• [TRY IT]:
Using the passage on an author's works, answer these questions:
1. What was the novel "Scout" first called?
2. Which drama has the alternative title "Fall of the Alamo"?
3. In the sonnet "The Poet's Vision", what is the flower's spell said to be more potent than?

• [PASSAGE FOR REVIEW]:
A fine bust of him by Ward adorns the Battery in his native and
much-loved city. See Life, by William P. Trent.

WORKS.

NOVELS.

 Martin Faber.
 Book of My Lady.
 Guy Rivers.
 Yemassee.
 Partisan.
 Mellichampe.
 Richard Hurdis.
 Palayo.
 Carl Werner and other Tales.
 Border Beagles.
 Confession, or the Blind Heart.
 Beauchampe, [sequel to Charlemont].
 Helen Halsey.
 Castle Dismal.
 Count Julian.
 Wigwam and Cabin.
 Katharine Walton.
 Golden Christmas.
 Forayers.
 Maroon, and other Tales.
 Utah.
 Woodcraft.
 Marie de Bernière.
 Father Abbott.
 Scout, [first called Kinsmen.]
 Charlemont.
 Cassique of Kiawah.
 Vasconselos, [tale of De Soto.]

POEMS, [2 volumes.]

 Atalantis.
 Grouped Thoughts and Scattered Fancies.
 Lays of the Palmetto.
 Southern Passages and Pictures.
 Areytos: Songs and Ballads of the South.

DRAMAS.

 Norman Maurice.
 Michael Bonham, or Fall of the Alamo.

BIOGRAPHY AND HISTORY, &C.

 Life of General Francis Marion.
 Life of Captain John Smith.
 Life of Chevalier Bayard.
 Geography of South Carolina.
 Reviews in Periodicals [2 vols.].
 Life of General Nathanael Greene.
 History of South Carolina.
 South Carolina in the Revolution.
 War Poetry of the South.
 Seven Dramas of Shakspere.

SONNET.--THE POET'S VISION.

 Upon the Poet's soul they flash forever,
 In evening shades, these glimpses strange and sweet;
 They fill his heart betimes,--they leave him never,
 And haunt his steps with sounds of falling feet;
 He walks beside a mystery night and day;
 Still wanders where the sacred spring is hidden;
 Yet, would he take the seal from the forbidden,
 Then must he work and watch as well as pray!
 How work? How watch? Beside him--in his way,--
 Springs without check the flow'r by whose choice spell,--
 More potent than "herb moly,"--he can tell
 Where the stream rises, and the waters play!--
 Ah! spirits call'd avail not! On his eyes,
 Sealed up with stubborn clay, the darkness lies.

THE DOOM OF OCCONESTOGA.

(_From Yemassee._)

• [INFORMATION SHOWN]:
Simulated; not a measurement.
{"formula": "Zn(NO3)2", "space_group": "Pa-3", "property": "band gap", "method": {"name": "HSE06, without phonons or spin–orbit coupling, but for the values that name the coupling", "program": "dft"}, "notes": ["The nitrate ion also absorbs light near 4.1 eV, by an excitation within the ion, which a band gap leaves out (in water at 303 nm: Holliman et al., 2017, Sci. Rep. 7, 11105).", "HSE06's band edges were sought on its k-mesh, at points where the ground state's bands lie at or near their edges, and where its own levels pointed to a narrower gap. So a place that symmetry doesn't fix is usually taken from those bands, and is only rough.", "Coordinates of k are in the reciprocal axes of the conventional cell."], "caution": "The crystal's structure or ground state is in some doubt; see the notes after the results.", "structure": {"cell": {"a": 7.483}, "sites": [["Zn", "4a", 0, 0, 0], ["N", "8c", 0.3232, 0.3232, 0.3232], ["O", "24d", 0.0561, 0.7081, 0.3173]], "relaxed_in": "r²SCAN", "starting_structure": "a calculated one from the Materials Project"}, "values": {"band_gap_eV": 5.52, "gap_type": "indirect", "valence_top_at": "Γ", "conduction_bottom_at": "near k = (0.22, 0.22, 0.22)", "least_direct_gap_eV": 5.57, "least_direct_gap_at": "near k = (0.12, 0.12, 0.12)", "band_gap_with_spin_orbit_eV": 5.52}, "ground_state": {"method": "r²SCAN", "program": "dft", "energy_above_hull_meV_per_atom": 6, "band_gap_eV": 3.98, "magnetic_order": "none"}, "notes_on_the_results": {"notes": ["Spin–orbit coupling doesn't change the gap in r²SCAN on this structure, and so is taken not to change HSE06's.", "The remaining notes are on the crystal's structure and ground state.", "The crystal lies 6 meV per atom above another structure of this formula, one built by analogy with a form of CoN₂O₆, in space group R-3."], "on_the_method": {"known_error": "In our tests on crystals other than halides to which it gave 4 to 6 eV, HSE06 missed 14 measured band gaps by 0.4 eV on average, nearly always too narrow, and 28 edges of absorption by as much, either way."}}, "run_times": {"this_property": ["HSE06 single point with band energies (36 atoms, 3×3×3 k-mesh, bands at 5 k-points): 51 s on 16 vCPUs (AMD EPYC).", "r²SCAN+SOC single point with band energies (36 atoms, 3×3×3 k-mesh, with a search for the band edges over many further k-points): 15 s on 16 vCPUs (AMD EPYC).", "Together these used 18 vCPU-minutes.", "Of these, the runs added for a study of the band edges with spin–orbit coupling (methods run: r²SCAN+SOC) used 4.0 vCPU-minutes.", "A calculation may also rest on runs that weren't added for it."]}}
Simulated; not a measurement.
{"formula": "Ba4Sr4Cu5Co3O24", "space_group": "P1", "property": "relaxed structure and formation energy", "method": {"name": "r²SCAN+U (U = 2.3 eV on Co)", "program": "dft", "known_error": "On oxides and halides with a U in our tests, it missed measured formation enthalpies by 0.03 eV per atom and volumes by 1% on average. Its competing phases and elements may have used any of our builds. Put on one zero, their energies agreed within 0.13 meV per atom in nine of ten, but about one magnetic run in fifty ended in another state."}, "notes": ["A learned potential took the relaxation's first steps, and DFT finished it. No distortion of lower symmetry was looked for, except any that an order of spins or orbitals brings, so the crystal may be unstable against one.", "The hull is built from a list of measured and predicted phases of these elements, in the same method. Most of those were relaxed by a learned potential and then loosely by DFT, which in a few left the potential's cell as it was.", "The energies of the metals with a U, and of O₂, F₂ and Cl₂, each have a shift that is fitted to measured formation enthalpies.", "The states at the Fermi level are averaged over about 0.1 eV.", "A label such as Ba1 counts that element's sites, in the structure's order.", "r²SCAN+U can choose the wrong magnetic order, or give one to a crystal that really has none."], "caution": "Some of these results are doubtful; see the notes after them.", "structure": {"cell": {"a": 7.806, "b": 7.789, "c": 7.782, "alpha": 90.1, "beta": 90.02, "gamma": 90.05}, "sites": [["Ba", "1a", 0, 0, 0], ["Ba", "1a", 0.0009, 0.4961, 0.4966], ["Ba", "1a", 0.5078, 0.4954, 0.4961], ["Ba", "1a", 0.5067, 0.496, 1.0001], ["Sr", "1a", 0.5093, 0.0009, 0.4955], ["Sr", "1a", 0.51, 0.0014, 0.0018], ["Sr", "1a", 0.9963, 0.0019, 0.4949], ["Sr", "1a", 0.9978, 0.4942, 0.0019], ["Cu", "1a", 0.2535, 0.2477, 0.2482], ["Cu", "1a", 0.7536, 0.247, 0.2482], ["Cu", "1a", 0.7535, 0.2466, 0.7484], ["Cu", "1a", 0.7537, 0.7492, 0.2483], ["Cu", "1a", 0.754, 0.7488, 0.7486], ["Co", "1a", 0.2532, 0.2459, 0.7483], ["Co", "1a", 0.2536, 0.7523, 0.2484], ["Co", "1a", 0.2538, 0.752, 0.7481], ["O", "1a", 0.0044, 0.2461, 0.249], ["O", "1a", 0.0027, 0.2463, 0.7478], ["O", "1a", 0.0038, 0.7501, 0.2483], ["O", "1a", 0.0245, 0.7481, 0.7487], ["O", "1a", 0.2502, 0.5003, 0.2444], ["O", "1a", 0.2528, 0.482, 0.7502], ["O", "1a", 0.2537, 0.2402, 0.503], ["O", "1a", 0.2536, 0.2464, 0.9933], ["O", "1a", 0.2544, 0.7507, 0.0112], ["O", "1a", 0.2536, 0.7544, 0.4857], ["O", "1a", 0.2537, 0.0108, 0.7463], ["O", "1a", 0.2559, 0.9978, 0.2514], ["O", "1a", 0.4832, 0.7563, 0.748], ["O", "1a", 0.5044, 0.2381, 0.7486], ["O", "1a", 0.5035, 0.7567, 0.2491], ["O", "1a", 0.5026, 0.2366, 0.2482], ["O", "1a", 0.7496, 0.9954, 0.7435], ["O", "1a", 0.7495, 0.9983, 0.2525], ["O", "1a", 0.7532, 0.2376, 0.498], ["O", "1a", 0.7529, 0.2452, 0.9986], ["O", "1a", 0.7519, 0.752, 0.9959], ["O", "1a", 0.754, 0.7597, 0.501], ["O", "1a", 0.759, 0.4982, 0.2431], ["O", "1a", 0.7594, 0.5002, 0.7538]], "relaxed_in": "r²SCAN+U (U = 2.3 eV on Co)", "before_relaxation": {"source": "a calculated one from the Materials Project", "space_group": "P1", "cell": {"a": 7.904, "b": 7.923, "c": 7.925, "alpha": 90.11, "beta": 90.01, "gamma": 90.04}, "sites": [["Ba", "1a", 0, 0, 0], ["Ba", "1a", 0.0006, 0.4971, 0.4977], ["Ba", "1a", 0.5044, 0.497, 0.4977], ["Ba", "1a", 0.5039, 0.4972, 0.9996], ["Sr", "1a", 0.506, 0.0004, 0.4969], ["Sr", "1a", 0.506, 0.0007, 0.0009], ["Sr", "1a", 0.9977, 0.0007, 0.4969], ["Sr", "1a", 0.9982, 0.4966, 0.0003], ["Cu", "1a", 0.2521, 0.2482, 0.2486], ["Cu", "1a", 0.7522, 0.2483, 0.2487], ["Cu", "1a", 0.7523, 0.2477, 0.7488], ["Cu", "1a", 0.7523, 0.7494, 0.2487], ["Cu", "1a", 0.7524, 0.7492, 0.7488], ["Co", "1a", 0.252, 0.2463, 0.749], ["Co", "1a", 0.252, 0.7514, 0.2486], ["Co", "1a", 0.2521, 0.7517, 0.7486], ["O", "1a", 0.0036, 0.2468, 0.2491], ["O", "1a", 0.0083, 0.2469, 0.7486], ["O", "1a", 0.0083, 0.7506, 0.249], ["O", "1a", 0.0208, 0.7496, 0.7486], ["O", "1a", 0.2487, 0.5018, 0.2451], ["O", "1a", 0.25, 0.4883, 0.7516], ["O", "1a", 0.252, 0.2404, 0.5009], ["O", "1a", 0.2523, 0.2472, 0.9963], ["O", "1a", 0.2524, 0.7505, 0.0082], ["O", "1a", 0.252, 0.7558, 0.4896], ["O", "1a", 0.2536, 0.0071, 0.7462], ["O", "1a", 0.2552, 0.9973, 0.252], ["O", "1a", 0.4836, 0.7566, 0.7488], ["O", "1a", 0.496, 0.2404, 0.7488], ["O", "1a", 0.496, 0.7567, 0.2488], ["O", "1a", 0.5006, 0.2367, 0.2485], ["O", "1a", 0.7471, 0.9974, 0.7437], ["O", "1a", 0.7472, 0.9977, 0.2535], ["O", "1a", 0.7521, 0.2365, 0.4996], ["O", "1a", 0.7517, 0.2464, 0.9978], ["O", "1a", 0.7517, 0.7508, 0.9977], ["O", "1a", 0.7522, 0.7612, 0.4999], ["O", "1a", 0.7575, 0.4997, 0.2434], ["O", "1a", 0.7577, 0.4996, 0.7543]]}}, "values": {"formation_energy_eV_per_atom": -1.665, "energy_above_hull_meV_per_atom": 158, "band_gap_eV": 0.0, "states_at_fermi_level_per_eV_per_atom": 0.46, "unenhanced_sommerfeld_coefficient_mJ_per_K2_per_mol_of_atoms": 1.09, "density_g_per_cm3": 6.24, "volume_Å3_per_atom": 11.83, "magnetic_order": "antiferromagnetic", "kind_of_order_is_decided_in_this_method": true, "net_moment_μB_per_formula_unit": 0.0, "dimensions_of_bonding": 3, "is_polar": true, "nearest_neighbours_Å": {"Co–O": 1.79, "Cu–O": 1.92, "Sr–O": 2.64, "Ba–O": 2.72}, "neighbours": {"Ba1, Ba2 and Ba4": "12 O at 2.72 to 2.83 Å [BaO₁₂ cuboctahedron]", "Ba3": "12 O at 2.78 to 2.83 Å [BaO₁₂ cuboctahedron]", "Sr1, Sr2 and Sr3": "12 O at 2.64 to 2.82 Å [SrO₁₂ cuboctahedron]", "Sr4": "12 O at 2.65 to 2.83 Å [SrO₁₂ cuboctahedron]", "Cu1, Cu2, Cu3 and Cu4": "6 O at 1.94 to 1.98 Å [CuO₆ octahedron, angles 87 to 94°]", "Cu5": "6 O at 1.92 to 2.12 Å [CuO₆ octahedron, uneven bonds, angles 86 to 94°]", "Co1 and Co2": "6 O at 1.83 to 1.96 Å [CoO₆ octahedron]", "Co3": "6 O (2 at 1.79 and 4 at 2.02 to 2.10 Å, the nearest two 180° apart) [CoO₆ octahedron, uneven bonds]", "O1, O16, O19, O20, O21 and O22": "2 Cu at 1.92 to 1.97 Å (175 to 179° apart), 2 Sr at 2.64 to 2.78 Å and 2 Ba at 2.72 to 2.82 Å", "O2, O3, O4, O7, O8, O13, O14 and O15": "1 Cu at 1.95 to 2.12 Å, 1 Co at 1.79 to 1.96 Å (Cu–O–Co 176 to 180°), 2 Sr at 2.70 to 2.81 Å and 2 Ba at 2.74 to 2.83 Å", "O5": "1 Co at 1.96 Å, 1 Cu at 1.97 Å (Co–O–Cu 178°), 1 Sr at 2.73 Å and 3 Ba (2 at 2.76 and 1 at 2.81 Å)", "O6": "2 Co at 1.84 and 2.10 Å (179° apart), 3 Ba (1 at 2.78, 1 at 2.79 and 1 at 2.81 Å) and 1 Sr at 2.79 Å", "O9 and O10": "2 Co at 1.85 to 2.05 Å (179° apart), 2 Ba at 2.78 to 2.83 Å and 2 Sr at 2.77 to 2.83 Å", "O11": "2 Co at 1.83 and 2.02 Å (179° apart), 3 Sr (1 at 2.79, 1 at 2.80 and 1 at 2.82 Å) and 1 Ba at 2.80 Å", "O12": "1 Co at 1.91 Å, 1 Cu at 1.95 Å (Co–O–Cu 178°), 3 Sr (1 at 2.74, 1 at 2.77 and 1 at 2.78 Å) and 1 Ba at 2.80 Å", "O17 and O18": "2 Cu at 1.92 to 1.96 Å (177° apart), 3 Sr at 2.66 to 2.75 Å and 1 Ba at 2.77 to 2.79 Å", "O23 and O24": "2 Cu at 1.94 to 1.98 Å (176 to 177° apart), 1 Sr at 2.65 to 2.68 Å and 3 Ba at 2.73 to 2.81 Å"}, "shortest_distances_of_other_pairs_Å": {"Sr–Cu": 3.31, "Ba–Cu": 3.34, "Ba–Co": 3.38, "Sr–Co": 3.38, "Sr–Sr": 3.8, "Ba–Sr": 3.83, "Co–Co": 3.85, "Ba–Ba": 3.85, "Cu–Co": 3.86, "Cu–Cu": 3.88}, "lowest_mixture_of_other_formulas": [{"formula": "SrCu2O4", "space_group": "I4_1/a", "share_of_atoms": 0.438, "formation_energy_eV_per_atom": -1.552, "structure_is_by_analogy": true}, {"formula": "BaCoO3", "space_group": "P6_3/mmc", "share_of_atoms": 0.375, "formation_energy_eV_per_atom": -1.956, "structure_is_from": "the Materials Project"}, {"formula": "SrO2", "space_group": "C2/c", "share_of_atoms": 0.113, "formation_energy_eV_per_atom": -2.196, "structure_is_from": "OQMD"}, {"formula": "BaO2", "space_group": "I4/mmm", "share_of_atoms": 0.075, "formation_energy_eV_per_atom": -2.186, "structure_is_from": "the Materials Project"}], "energy_above_that_mixture_meV_per_atom": 158}, "notes_on_the_results": {"notes": ["Through its 12 O, Ba1 shares faces with 6 Sr, 5 Cu and 3 Co, and corners with 8 Ba and 4 Sr. Through their 12 O, Ba2 and Ba4 each share faces with 2 Ba, 4 Sr, 5 Cu and 3 Co, and corners with 8 Ba and 4 Sr. Through its 12 O, Ba3 shares faces with 4 Ba, 2 Sr, 5 Cu and 3 Co, and corners with 12 Sr. Through its 12 O, Sr1 shares faces with 2 Ba, 4 Sr, 5 Cu and 3 Co, and corners with 12 Ba. Through their 12 O, Sr2 and Sr3 each share faces with 4 Ba, 2 Sr, 5 Cu and 3 Co, and corners with 4 Ba and 8 Sr. Through its 12 O, Sr4 shares faces with 6 Ba, 5 Cu and 3 Co, and corners with 4 Ba and 8 Sr. Through its 6 O, Cu1 shares faces with 4 Ba and 4 Sr, and corners with 2 Cu (Cu–O–Cu 175 to 179°) and 4 Co. Through its 6 O, Cu2 shares faces with 4 Ba and 4 Sr, and corners with 6 Cu (Cu–O–Cu 175 to 179°). Through their 6 O, Cu3 to Cu5 each share faces with 4 Ba and 4 Sr, and corners with 4 Cu (Cu–O–Cu 175 to 179°) and 2 Co. Through their 6 O, Co1 and Co2 each share faces with 4 Ba and 4 Sr, and corners with 4 Cu and 2 Co (Co–O–Co 179°). Through its 6 O, Co3 shares faces with 4 Ba and 4 Sr, and corners with 2 Cu and 4 Co (Co–O–Co 179°).", "The formation energy is relative to bcc Ba, fcc Sr (ferromagnetic in r²SCAN, unlike the real metal; the moments lower that metal by about 8 meV per Sr atom), fcc Cu, Co's fitted energy and O₂'s fitted energy.", "The SrO₂ in the mixture lies 9 meV per atom below a measured form, which is in space group I4/mmm (COD 1010114).", "No other structure of this formula was found to lie lower.", "Occupations of the d shells' natural orbitals, out of 1 for each spin, with U = 2.3 eV on Co: Co1, majority 1.00 × 3, 0.91, 0.84 and minority 0.53, 0.48, 0.45, 0.39, 0.33; Co2, majority 1.00 × 3, 0.91, 0.86 and minority 0.53, 0.47, 0.44, 0.36, 0.33; Co3, majority 1.00 × 3, 0.95, 0.83 and minority 0.98, 0.44, 0.32, 0.30, 0.18.", "The electrons with a U may settle in several states, and this is the lowest that a search found in this cell.", "The crystal comes out as a metal with its U, which suits insulators: a U favours moments, and an order of charges or orbitals that would open a gap can be missed."]}, "run_times": {"relaxation_and_ground_state": ["The learned potential PET-OMat, first guess at the structure, which DFT may not use (40 atoms): 15 s on 4 vCPUs (AMD EPYC).", "r²SCAN+U single point, 63 runs: from 46 s (40 atoms, 16 k-points, spin-polarised) to 18 min (80 atoms, 100 k-points, spin-polarised) on 16 vCPUs (Intel Xeon), summing to 3.6 h.", "r²SCAN+U search for the lowest filling of the orbitals, 2 runs (spin-polarised, light settings): 2.2 min (80 atoms, 4 k-points) and 4.1 min (40 atoms, 8 k-points) on 16 vCPUs (Intel Xeon).", "r²SCAN+U relaxation (40 atoms, 90 k-points, spin-polarised, 6 steps): 8.4 min on 16 vCPUs (Intel Xeon).", "r²SCAN+U single point, 2 runs (spin-polarised, light settings): 4.8 min (40 atoms, 54 k-points) and 11 min (80 atoms, 30 k-points) on 16 vCPUs (Intel Xeon).", "r²SCAN+U single point with band energies (80 atoms, 100 k-points, bands at 142 k-points, spin-polarised): 30 min on 16 vCPUs (Intel Xeon).", "Together these used 74 vCPU-hours."]}}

• [RESPONSE AREA]:
1. Kinsmen.
2. Michael Bonham.
3. "Herb moly".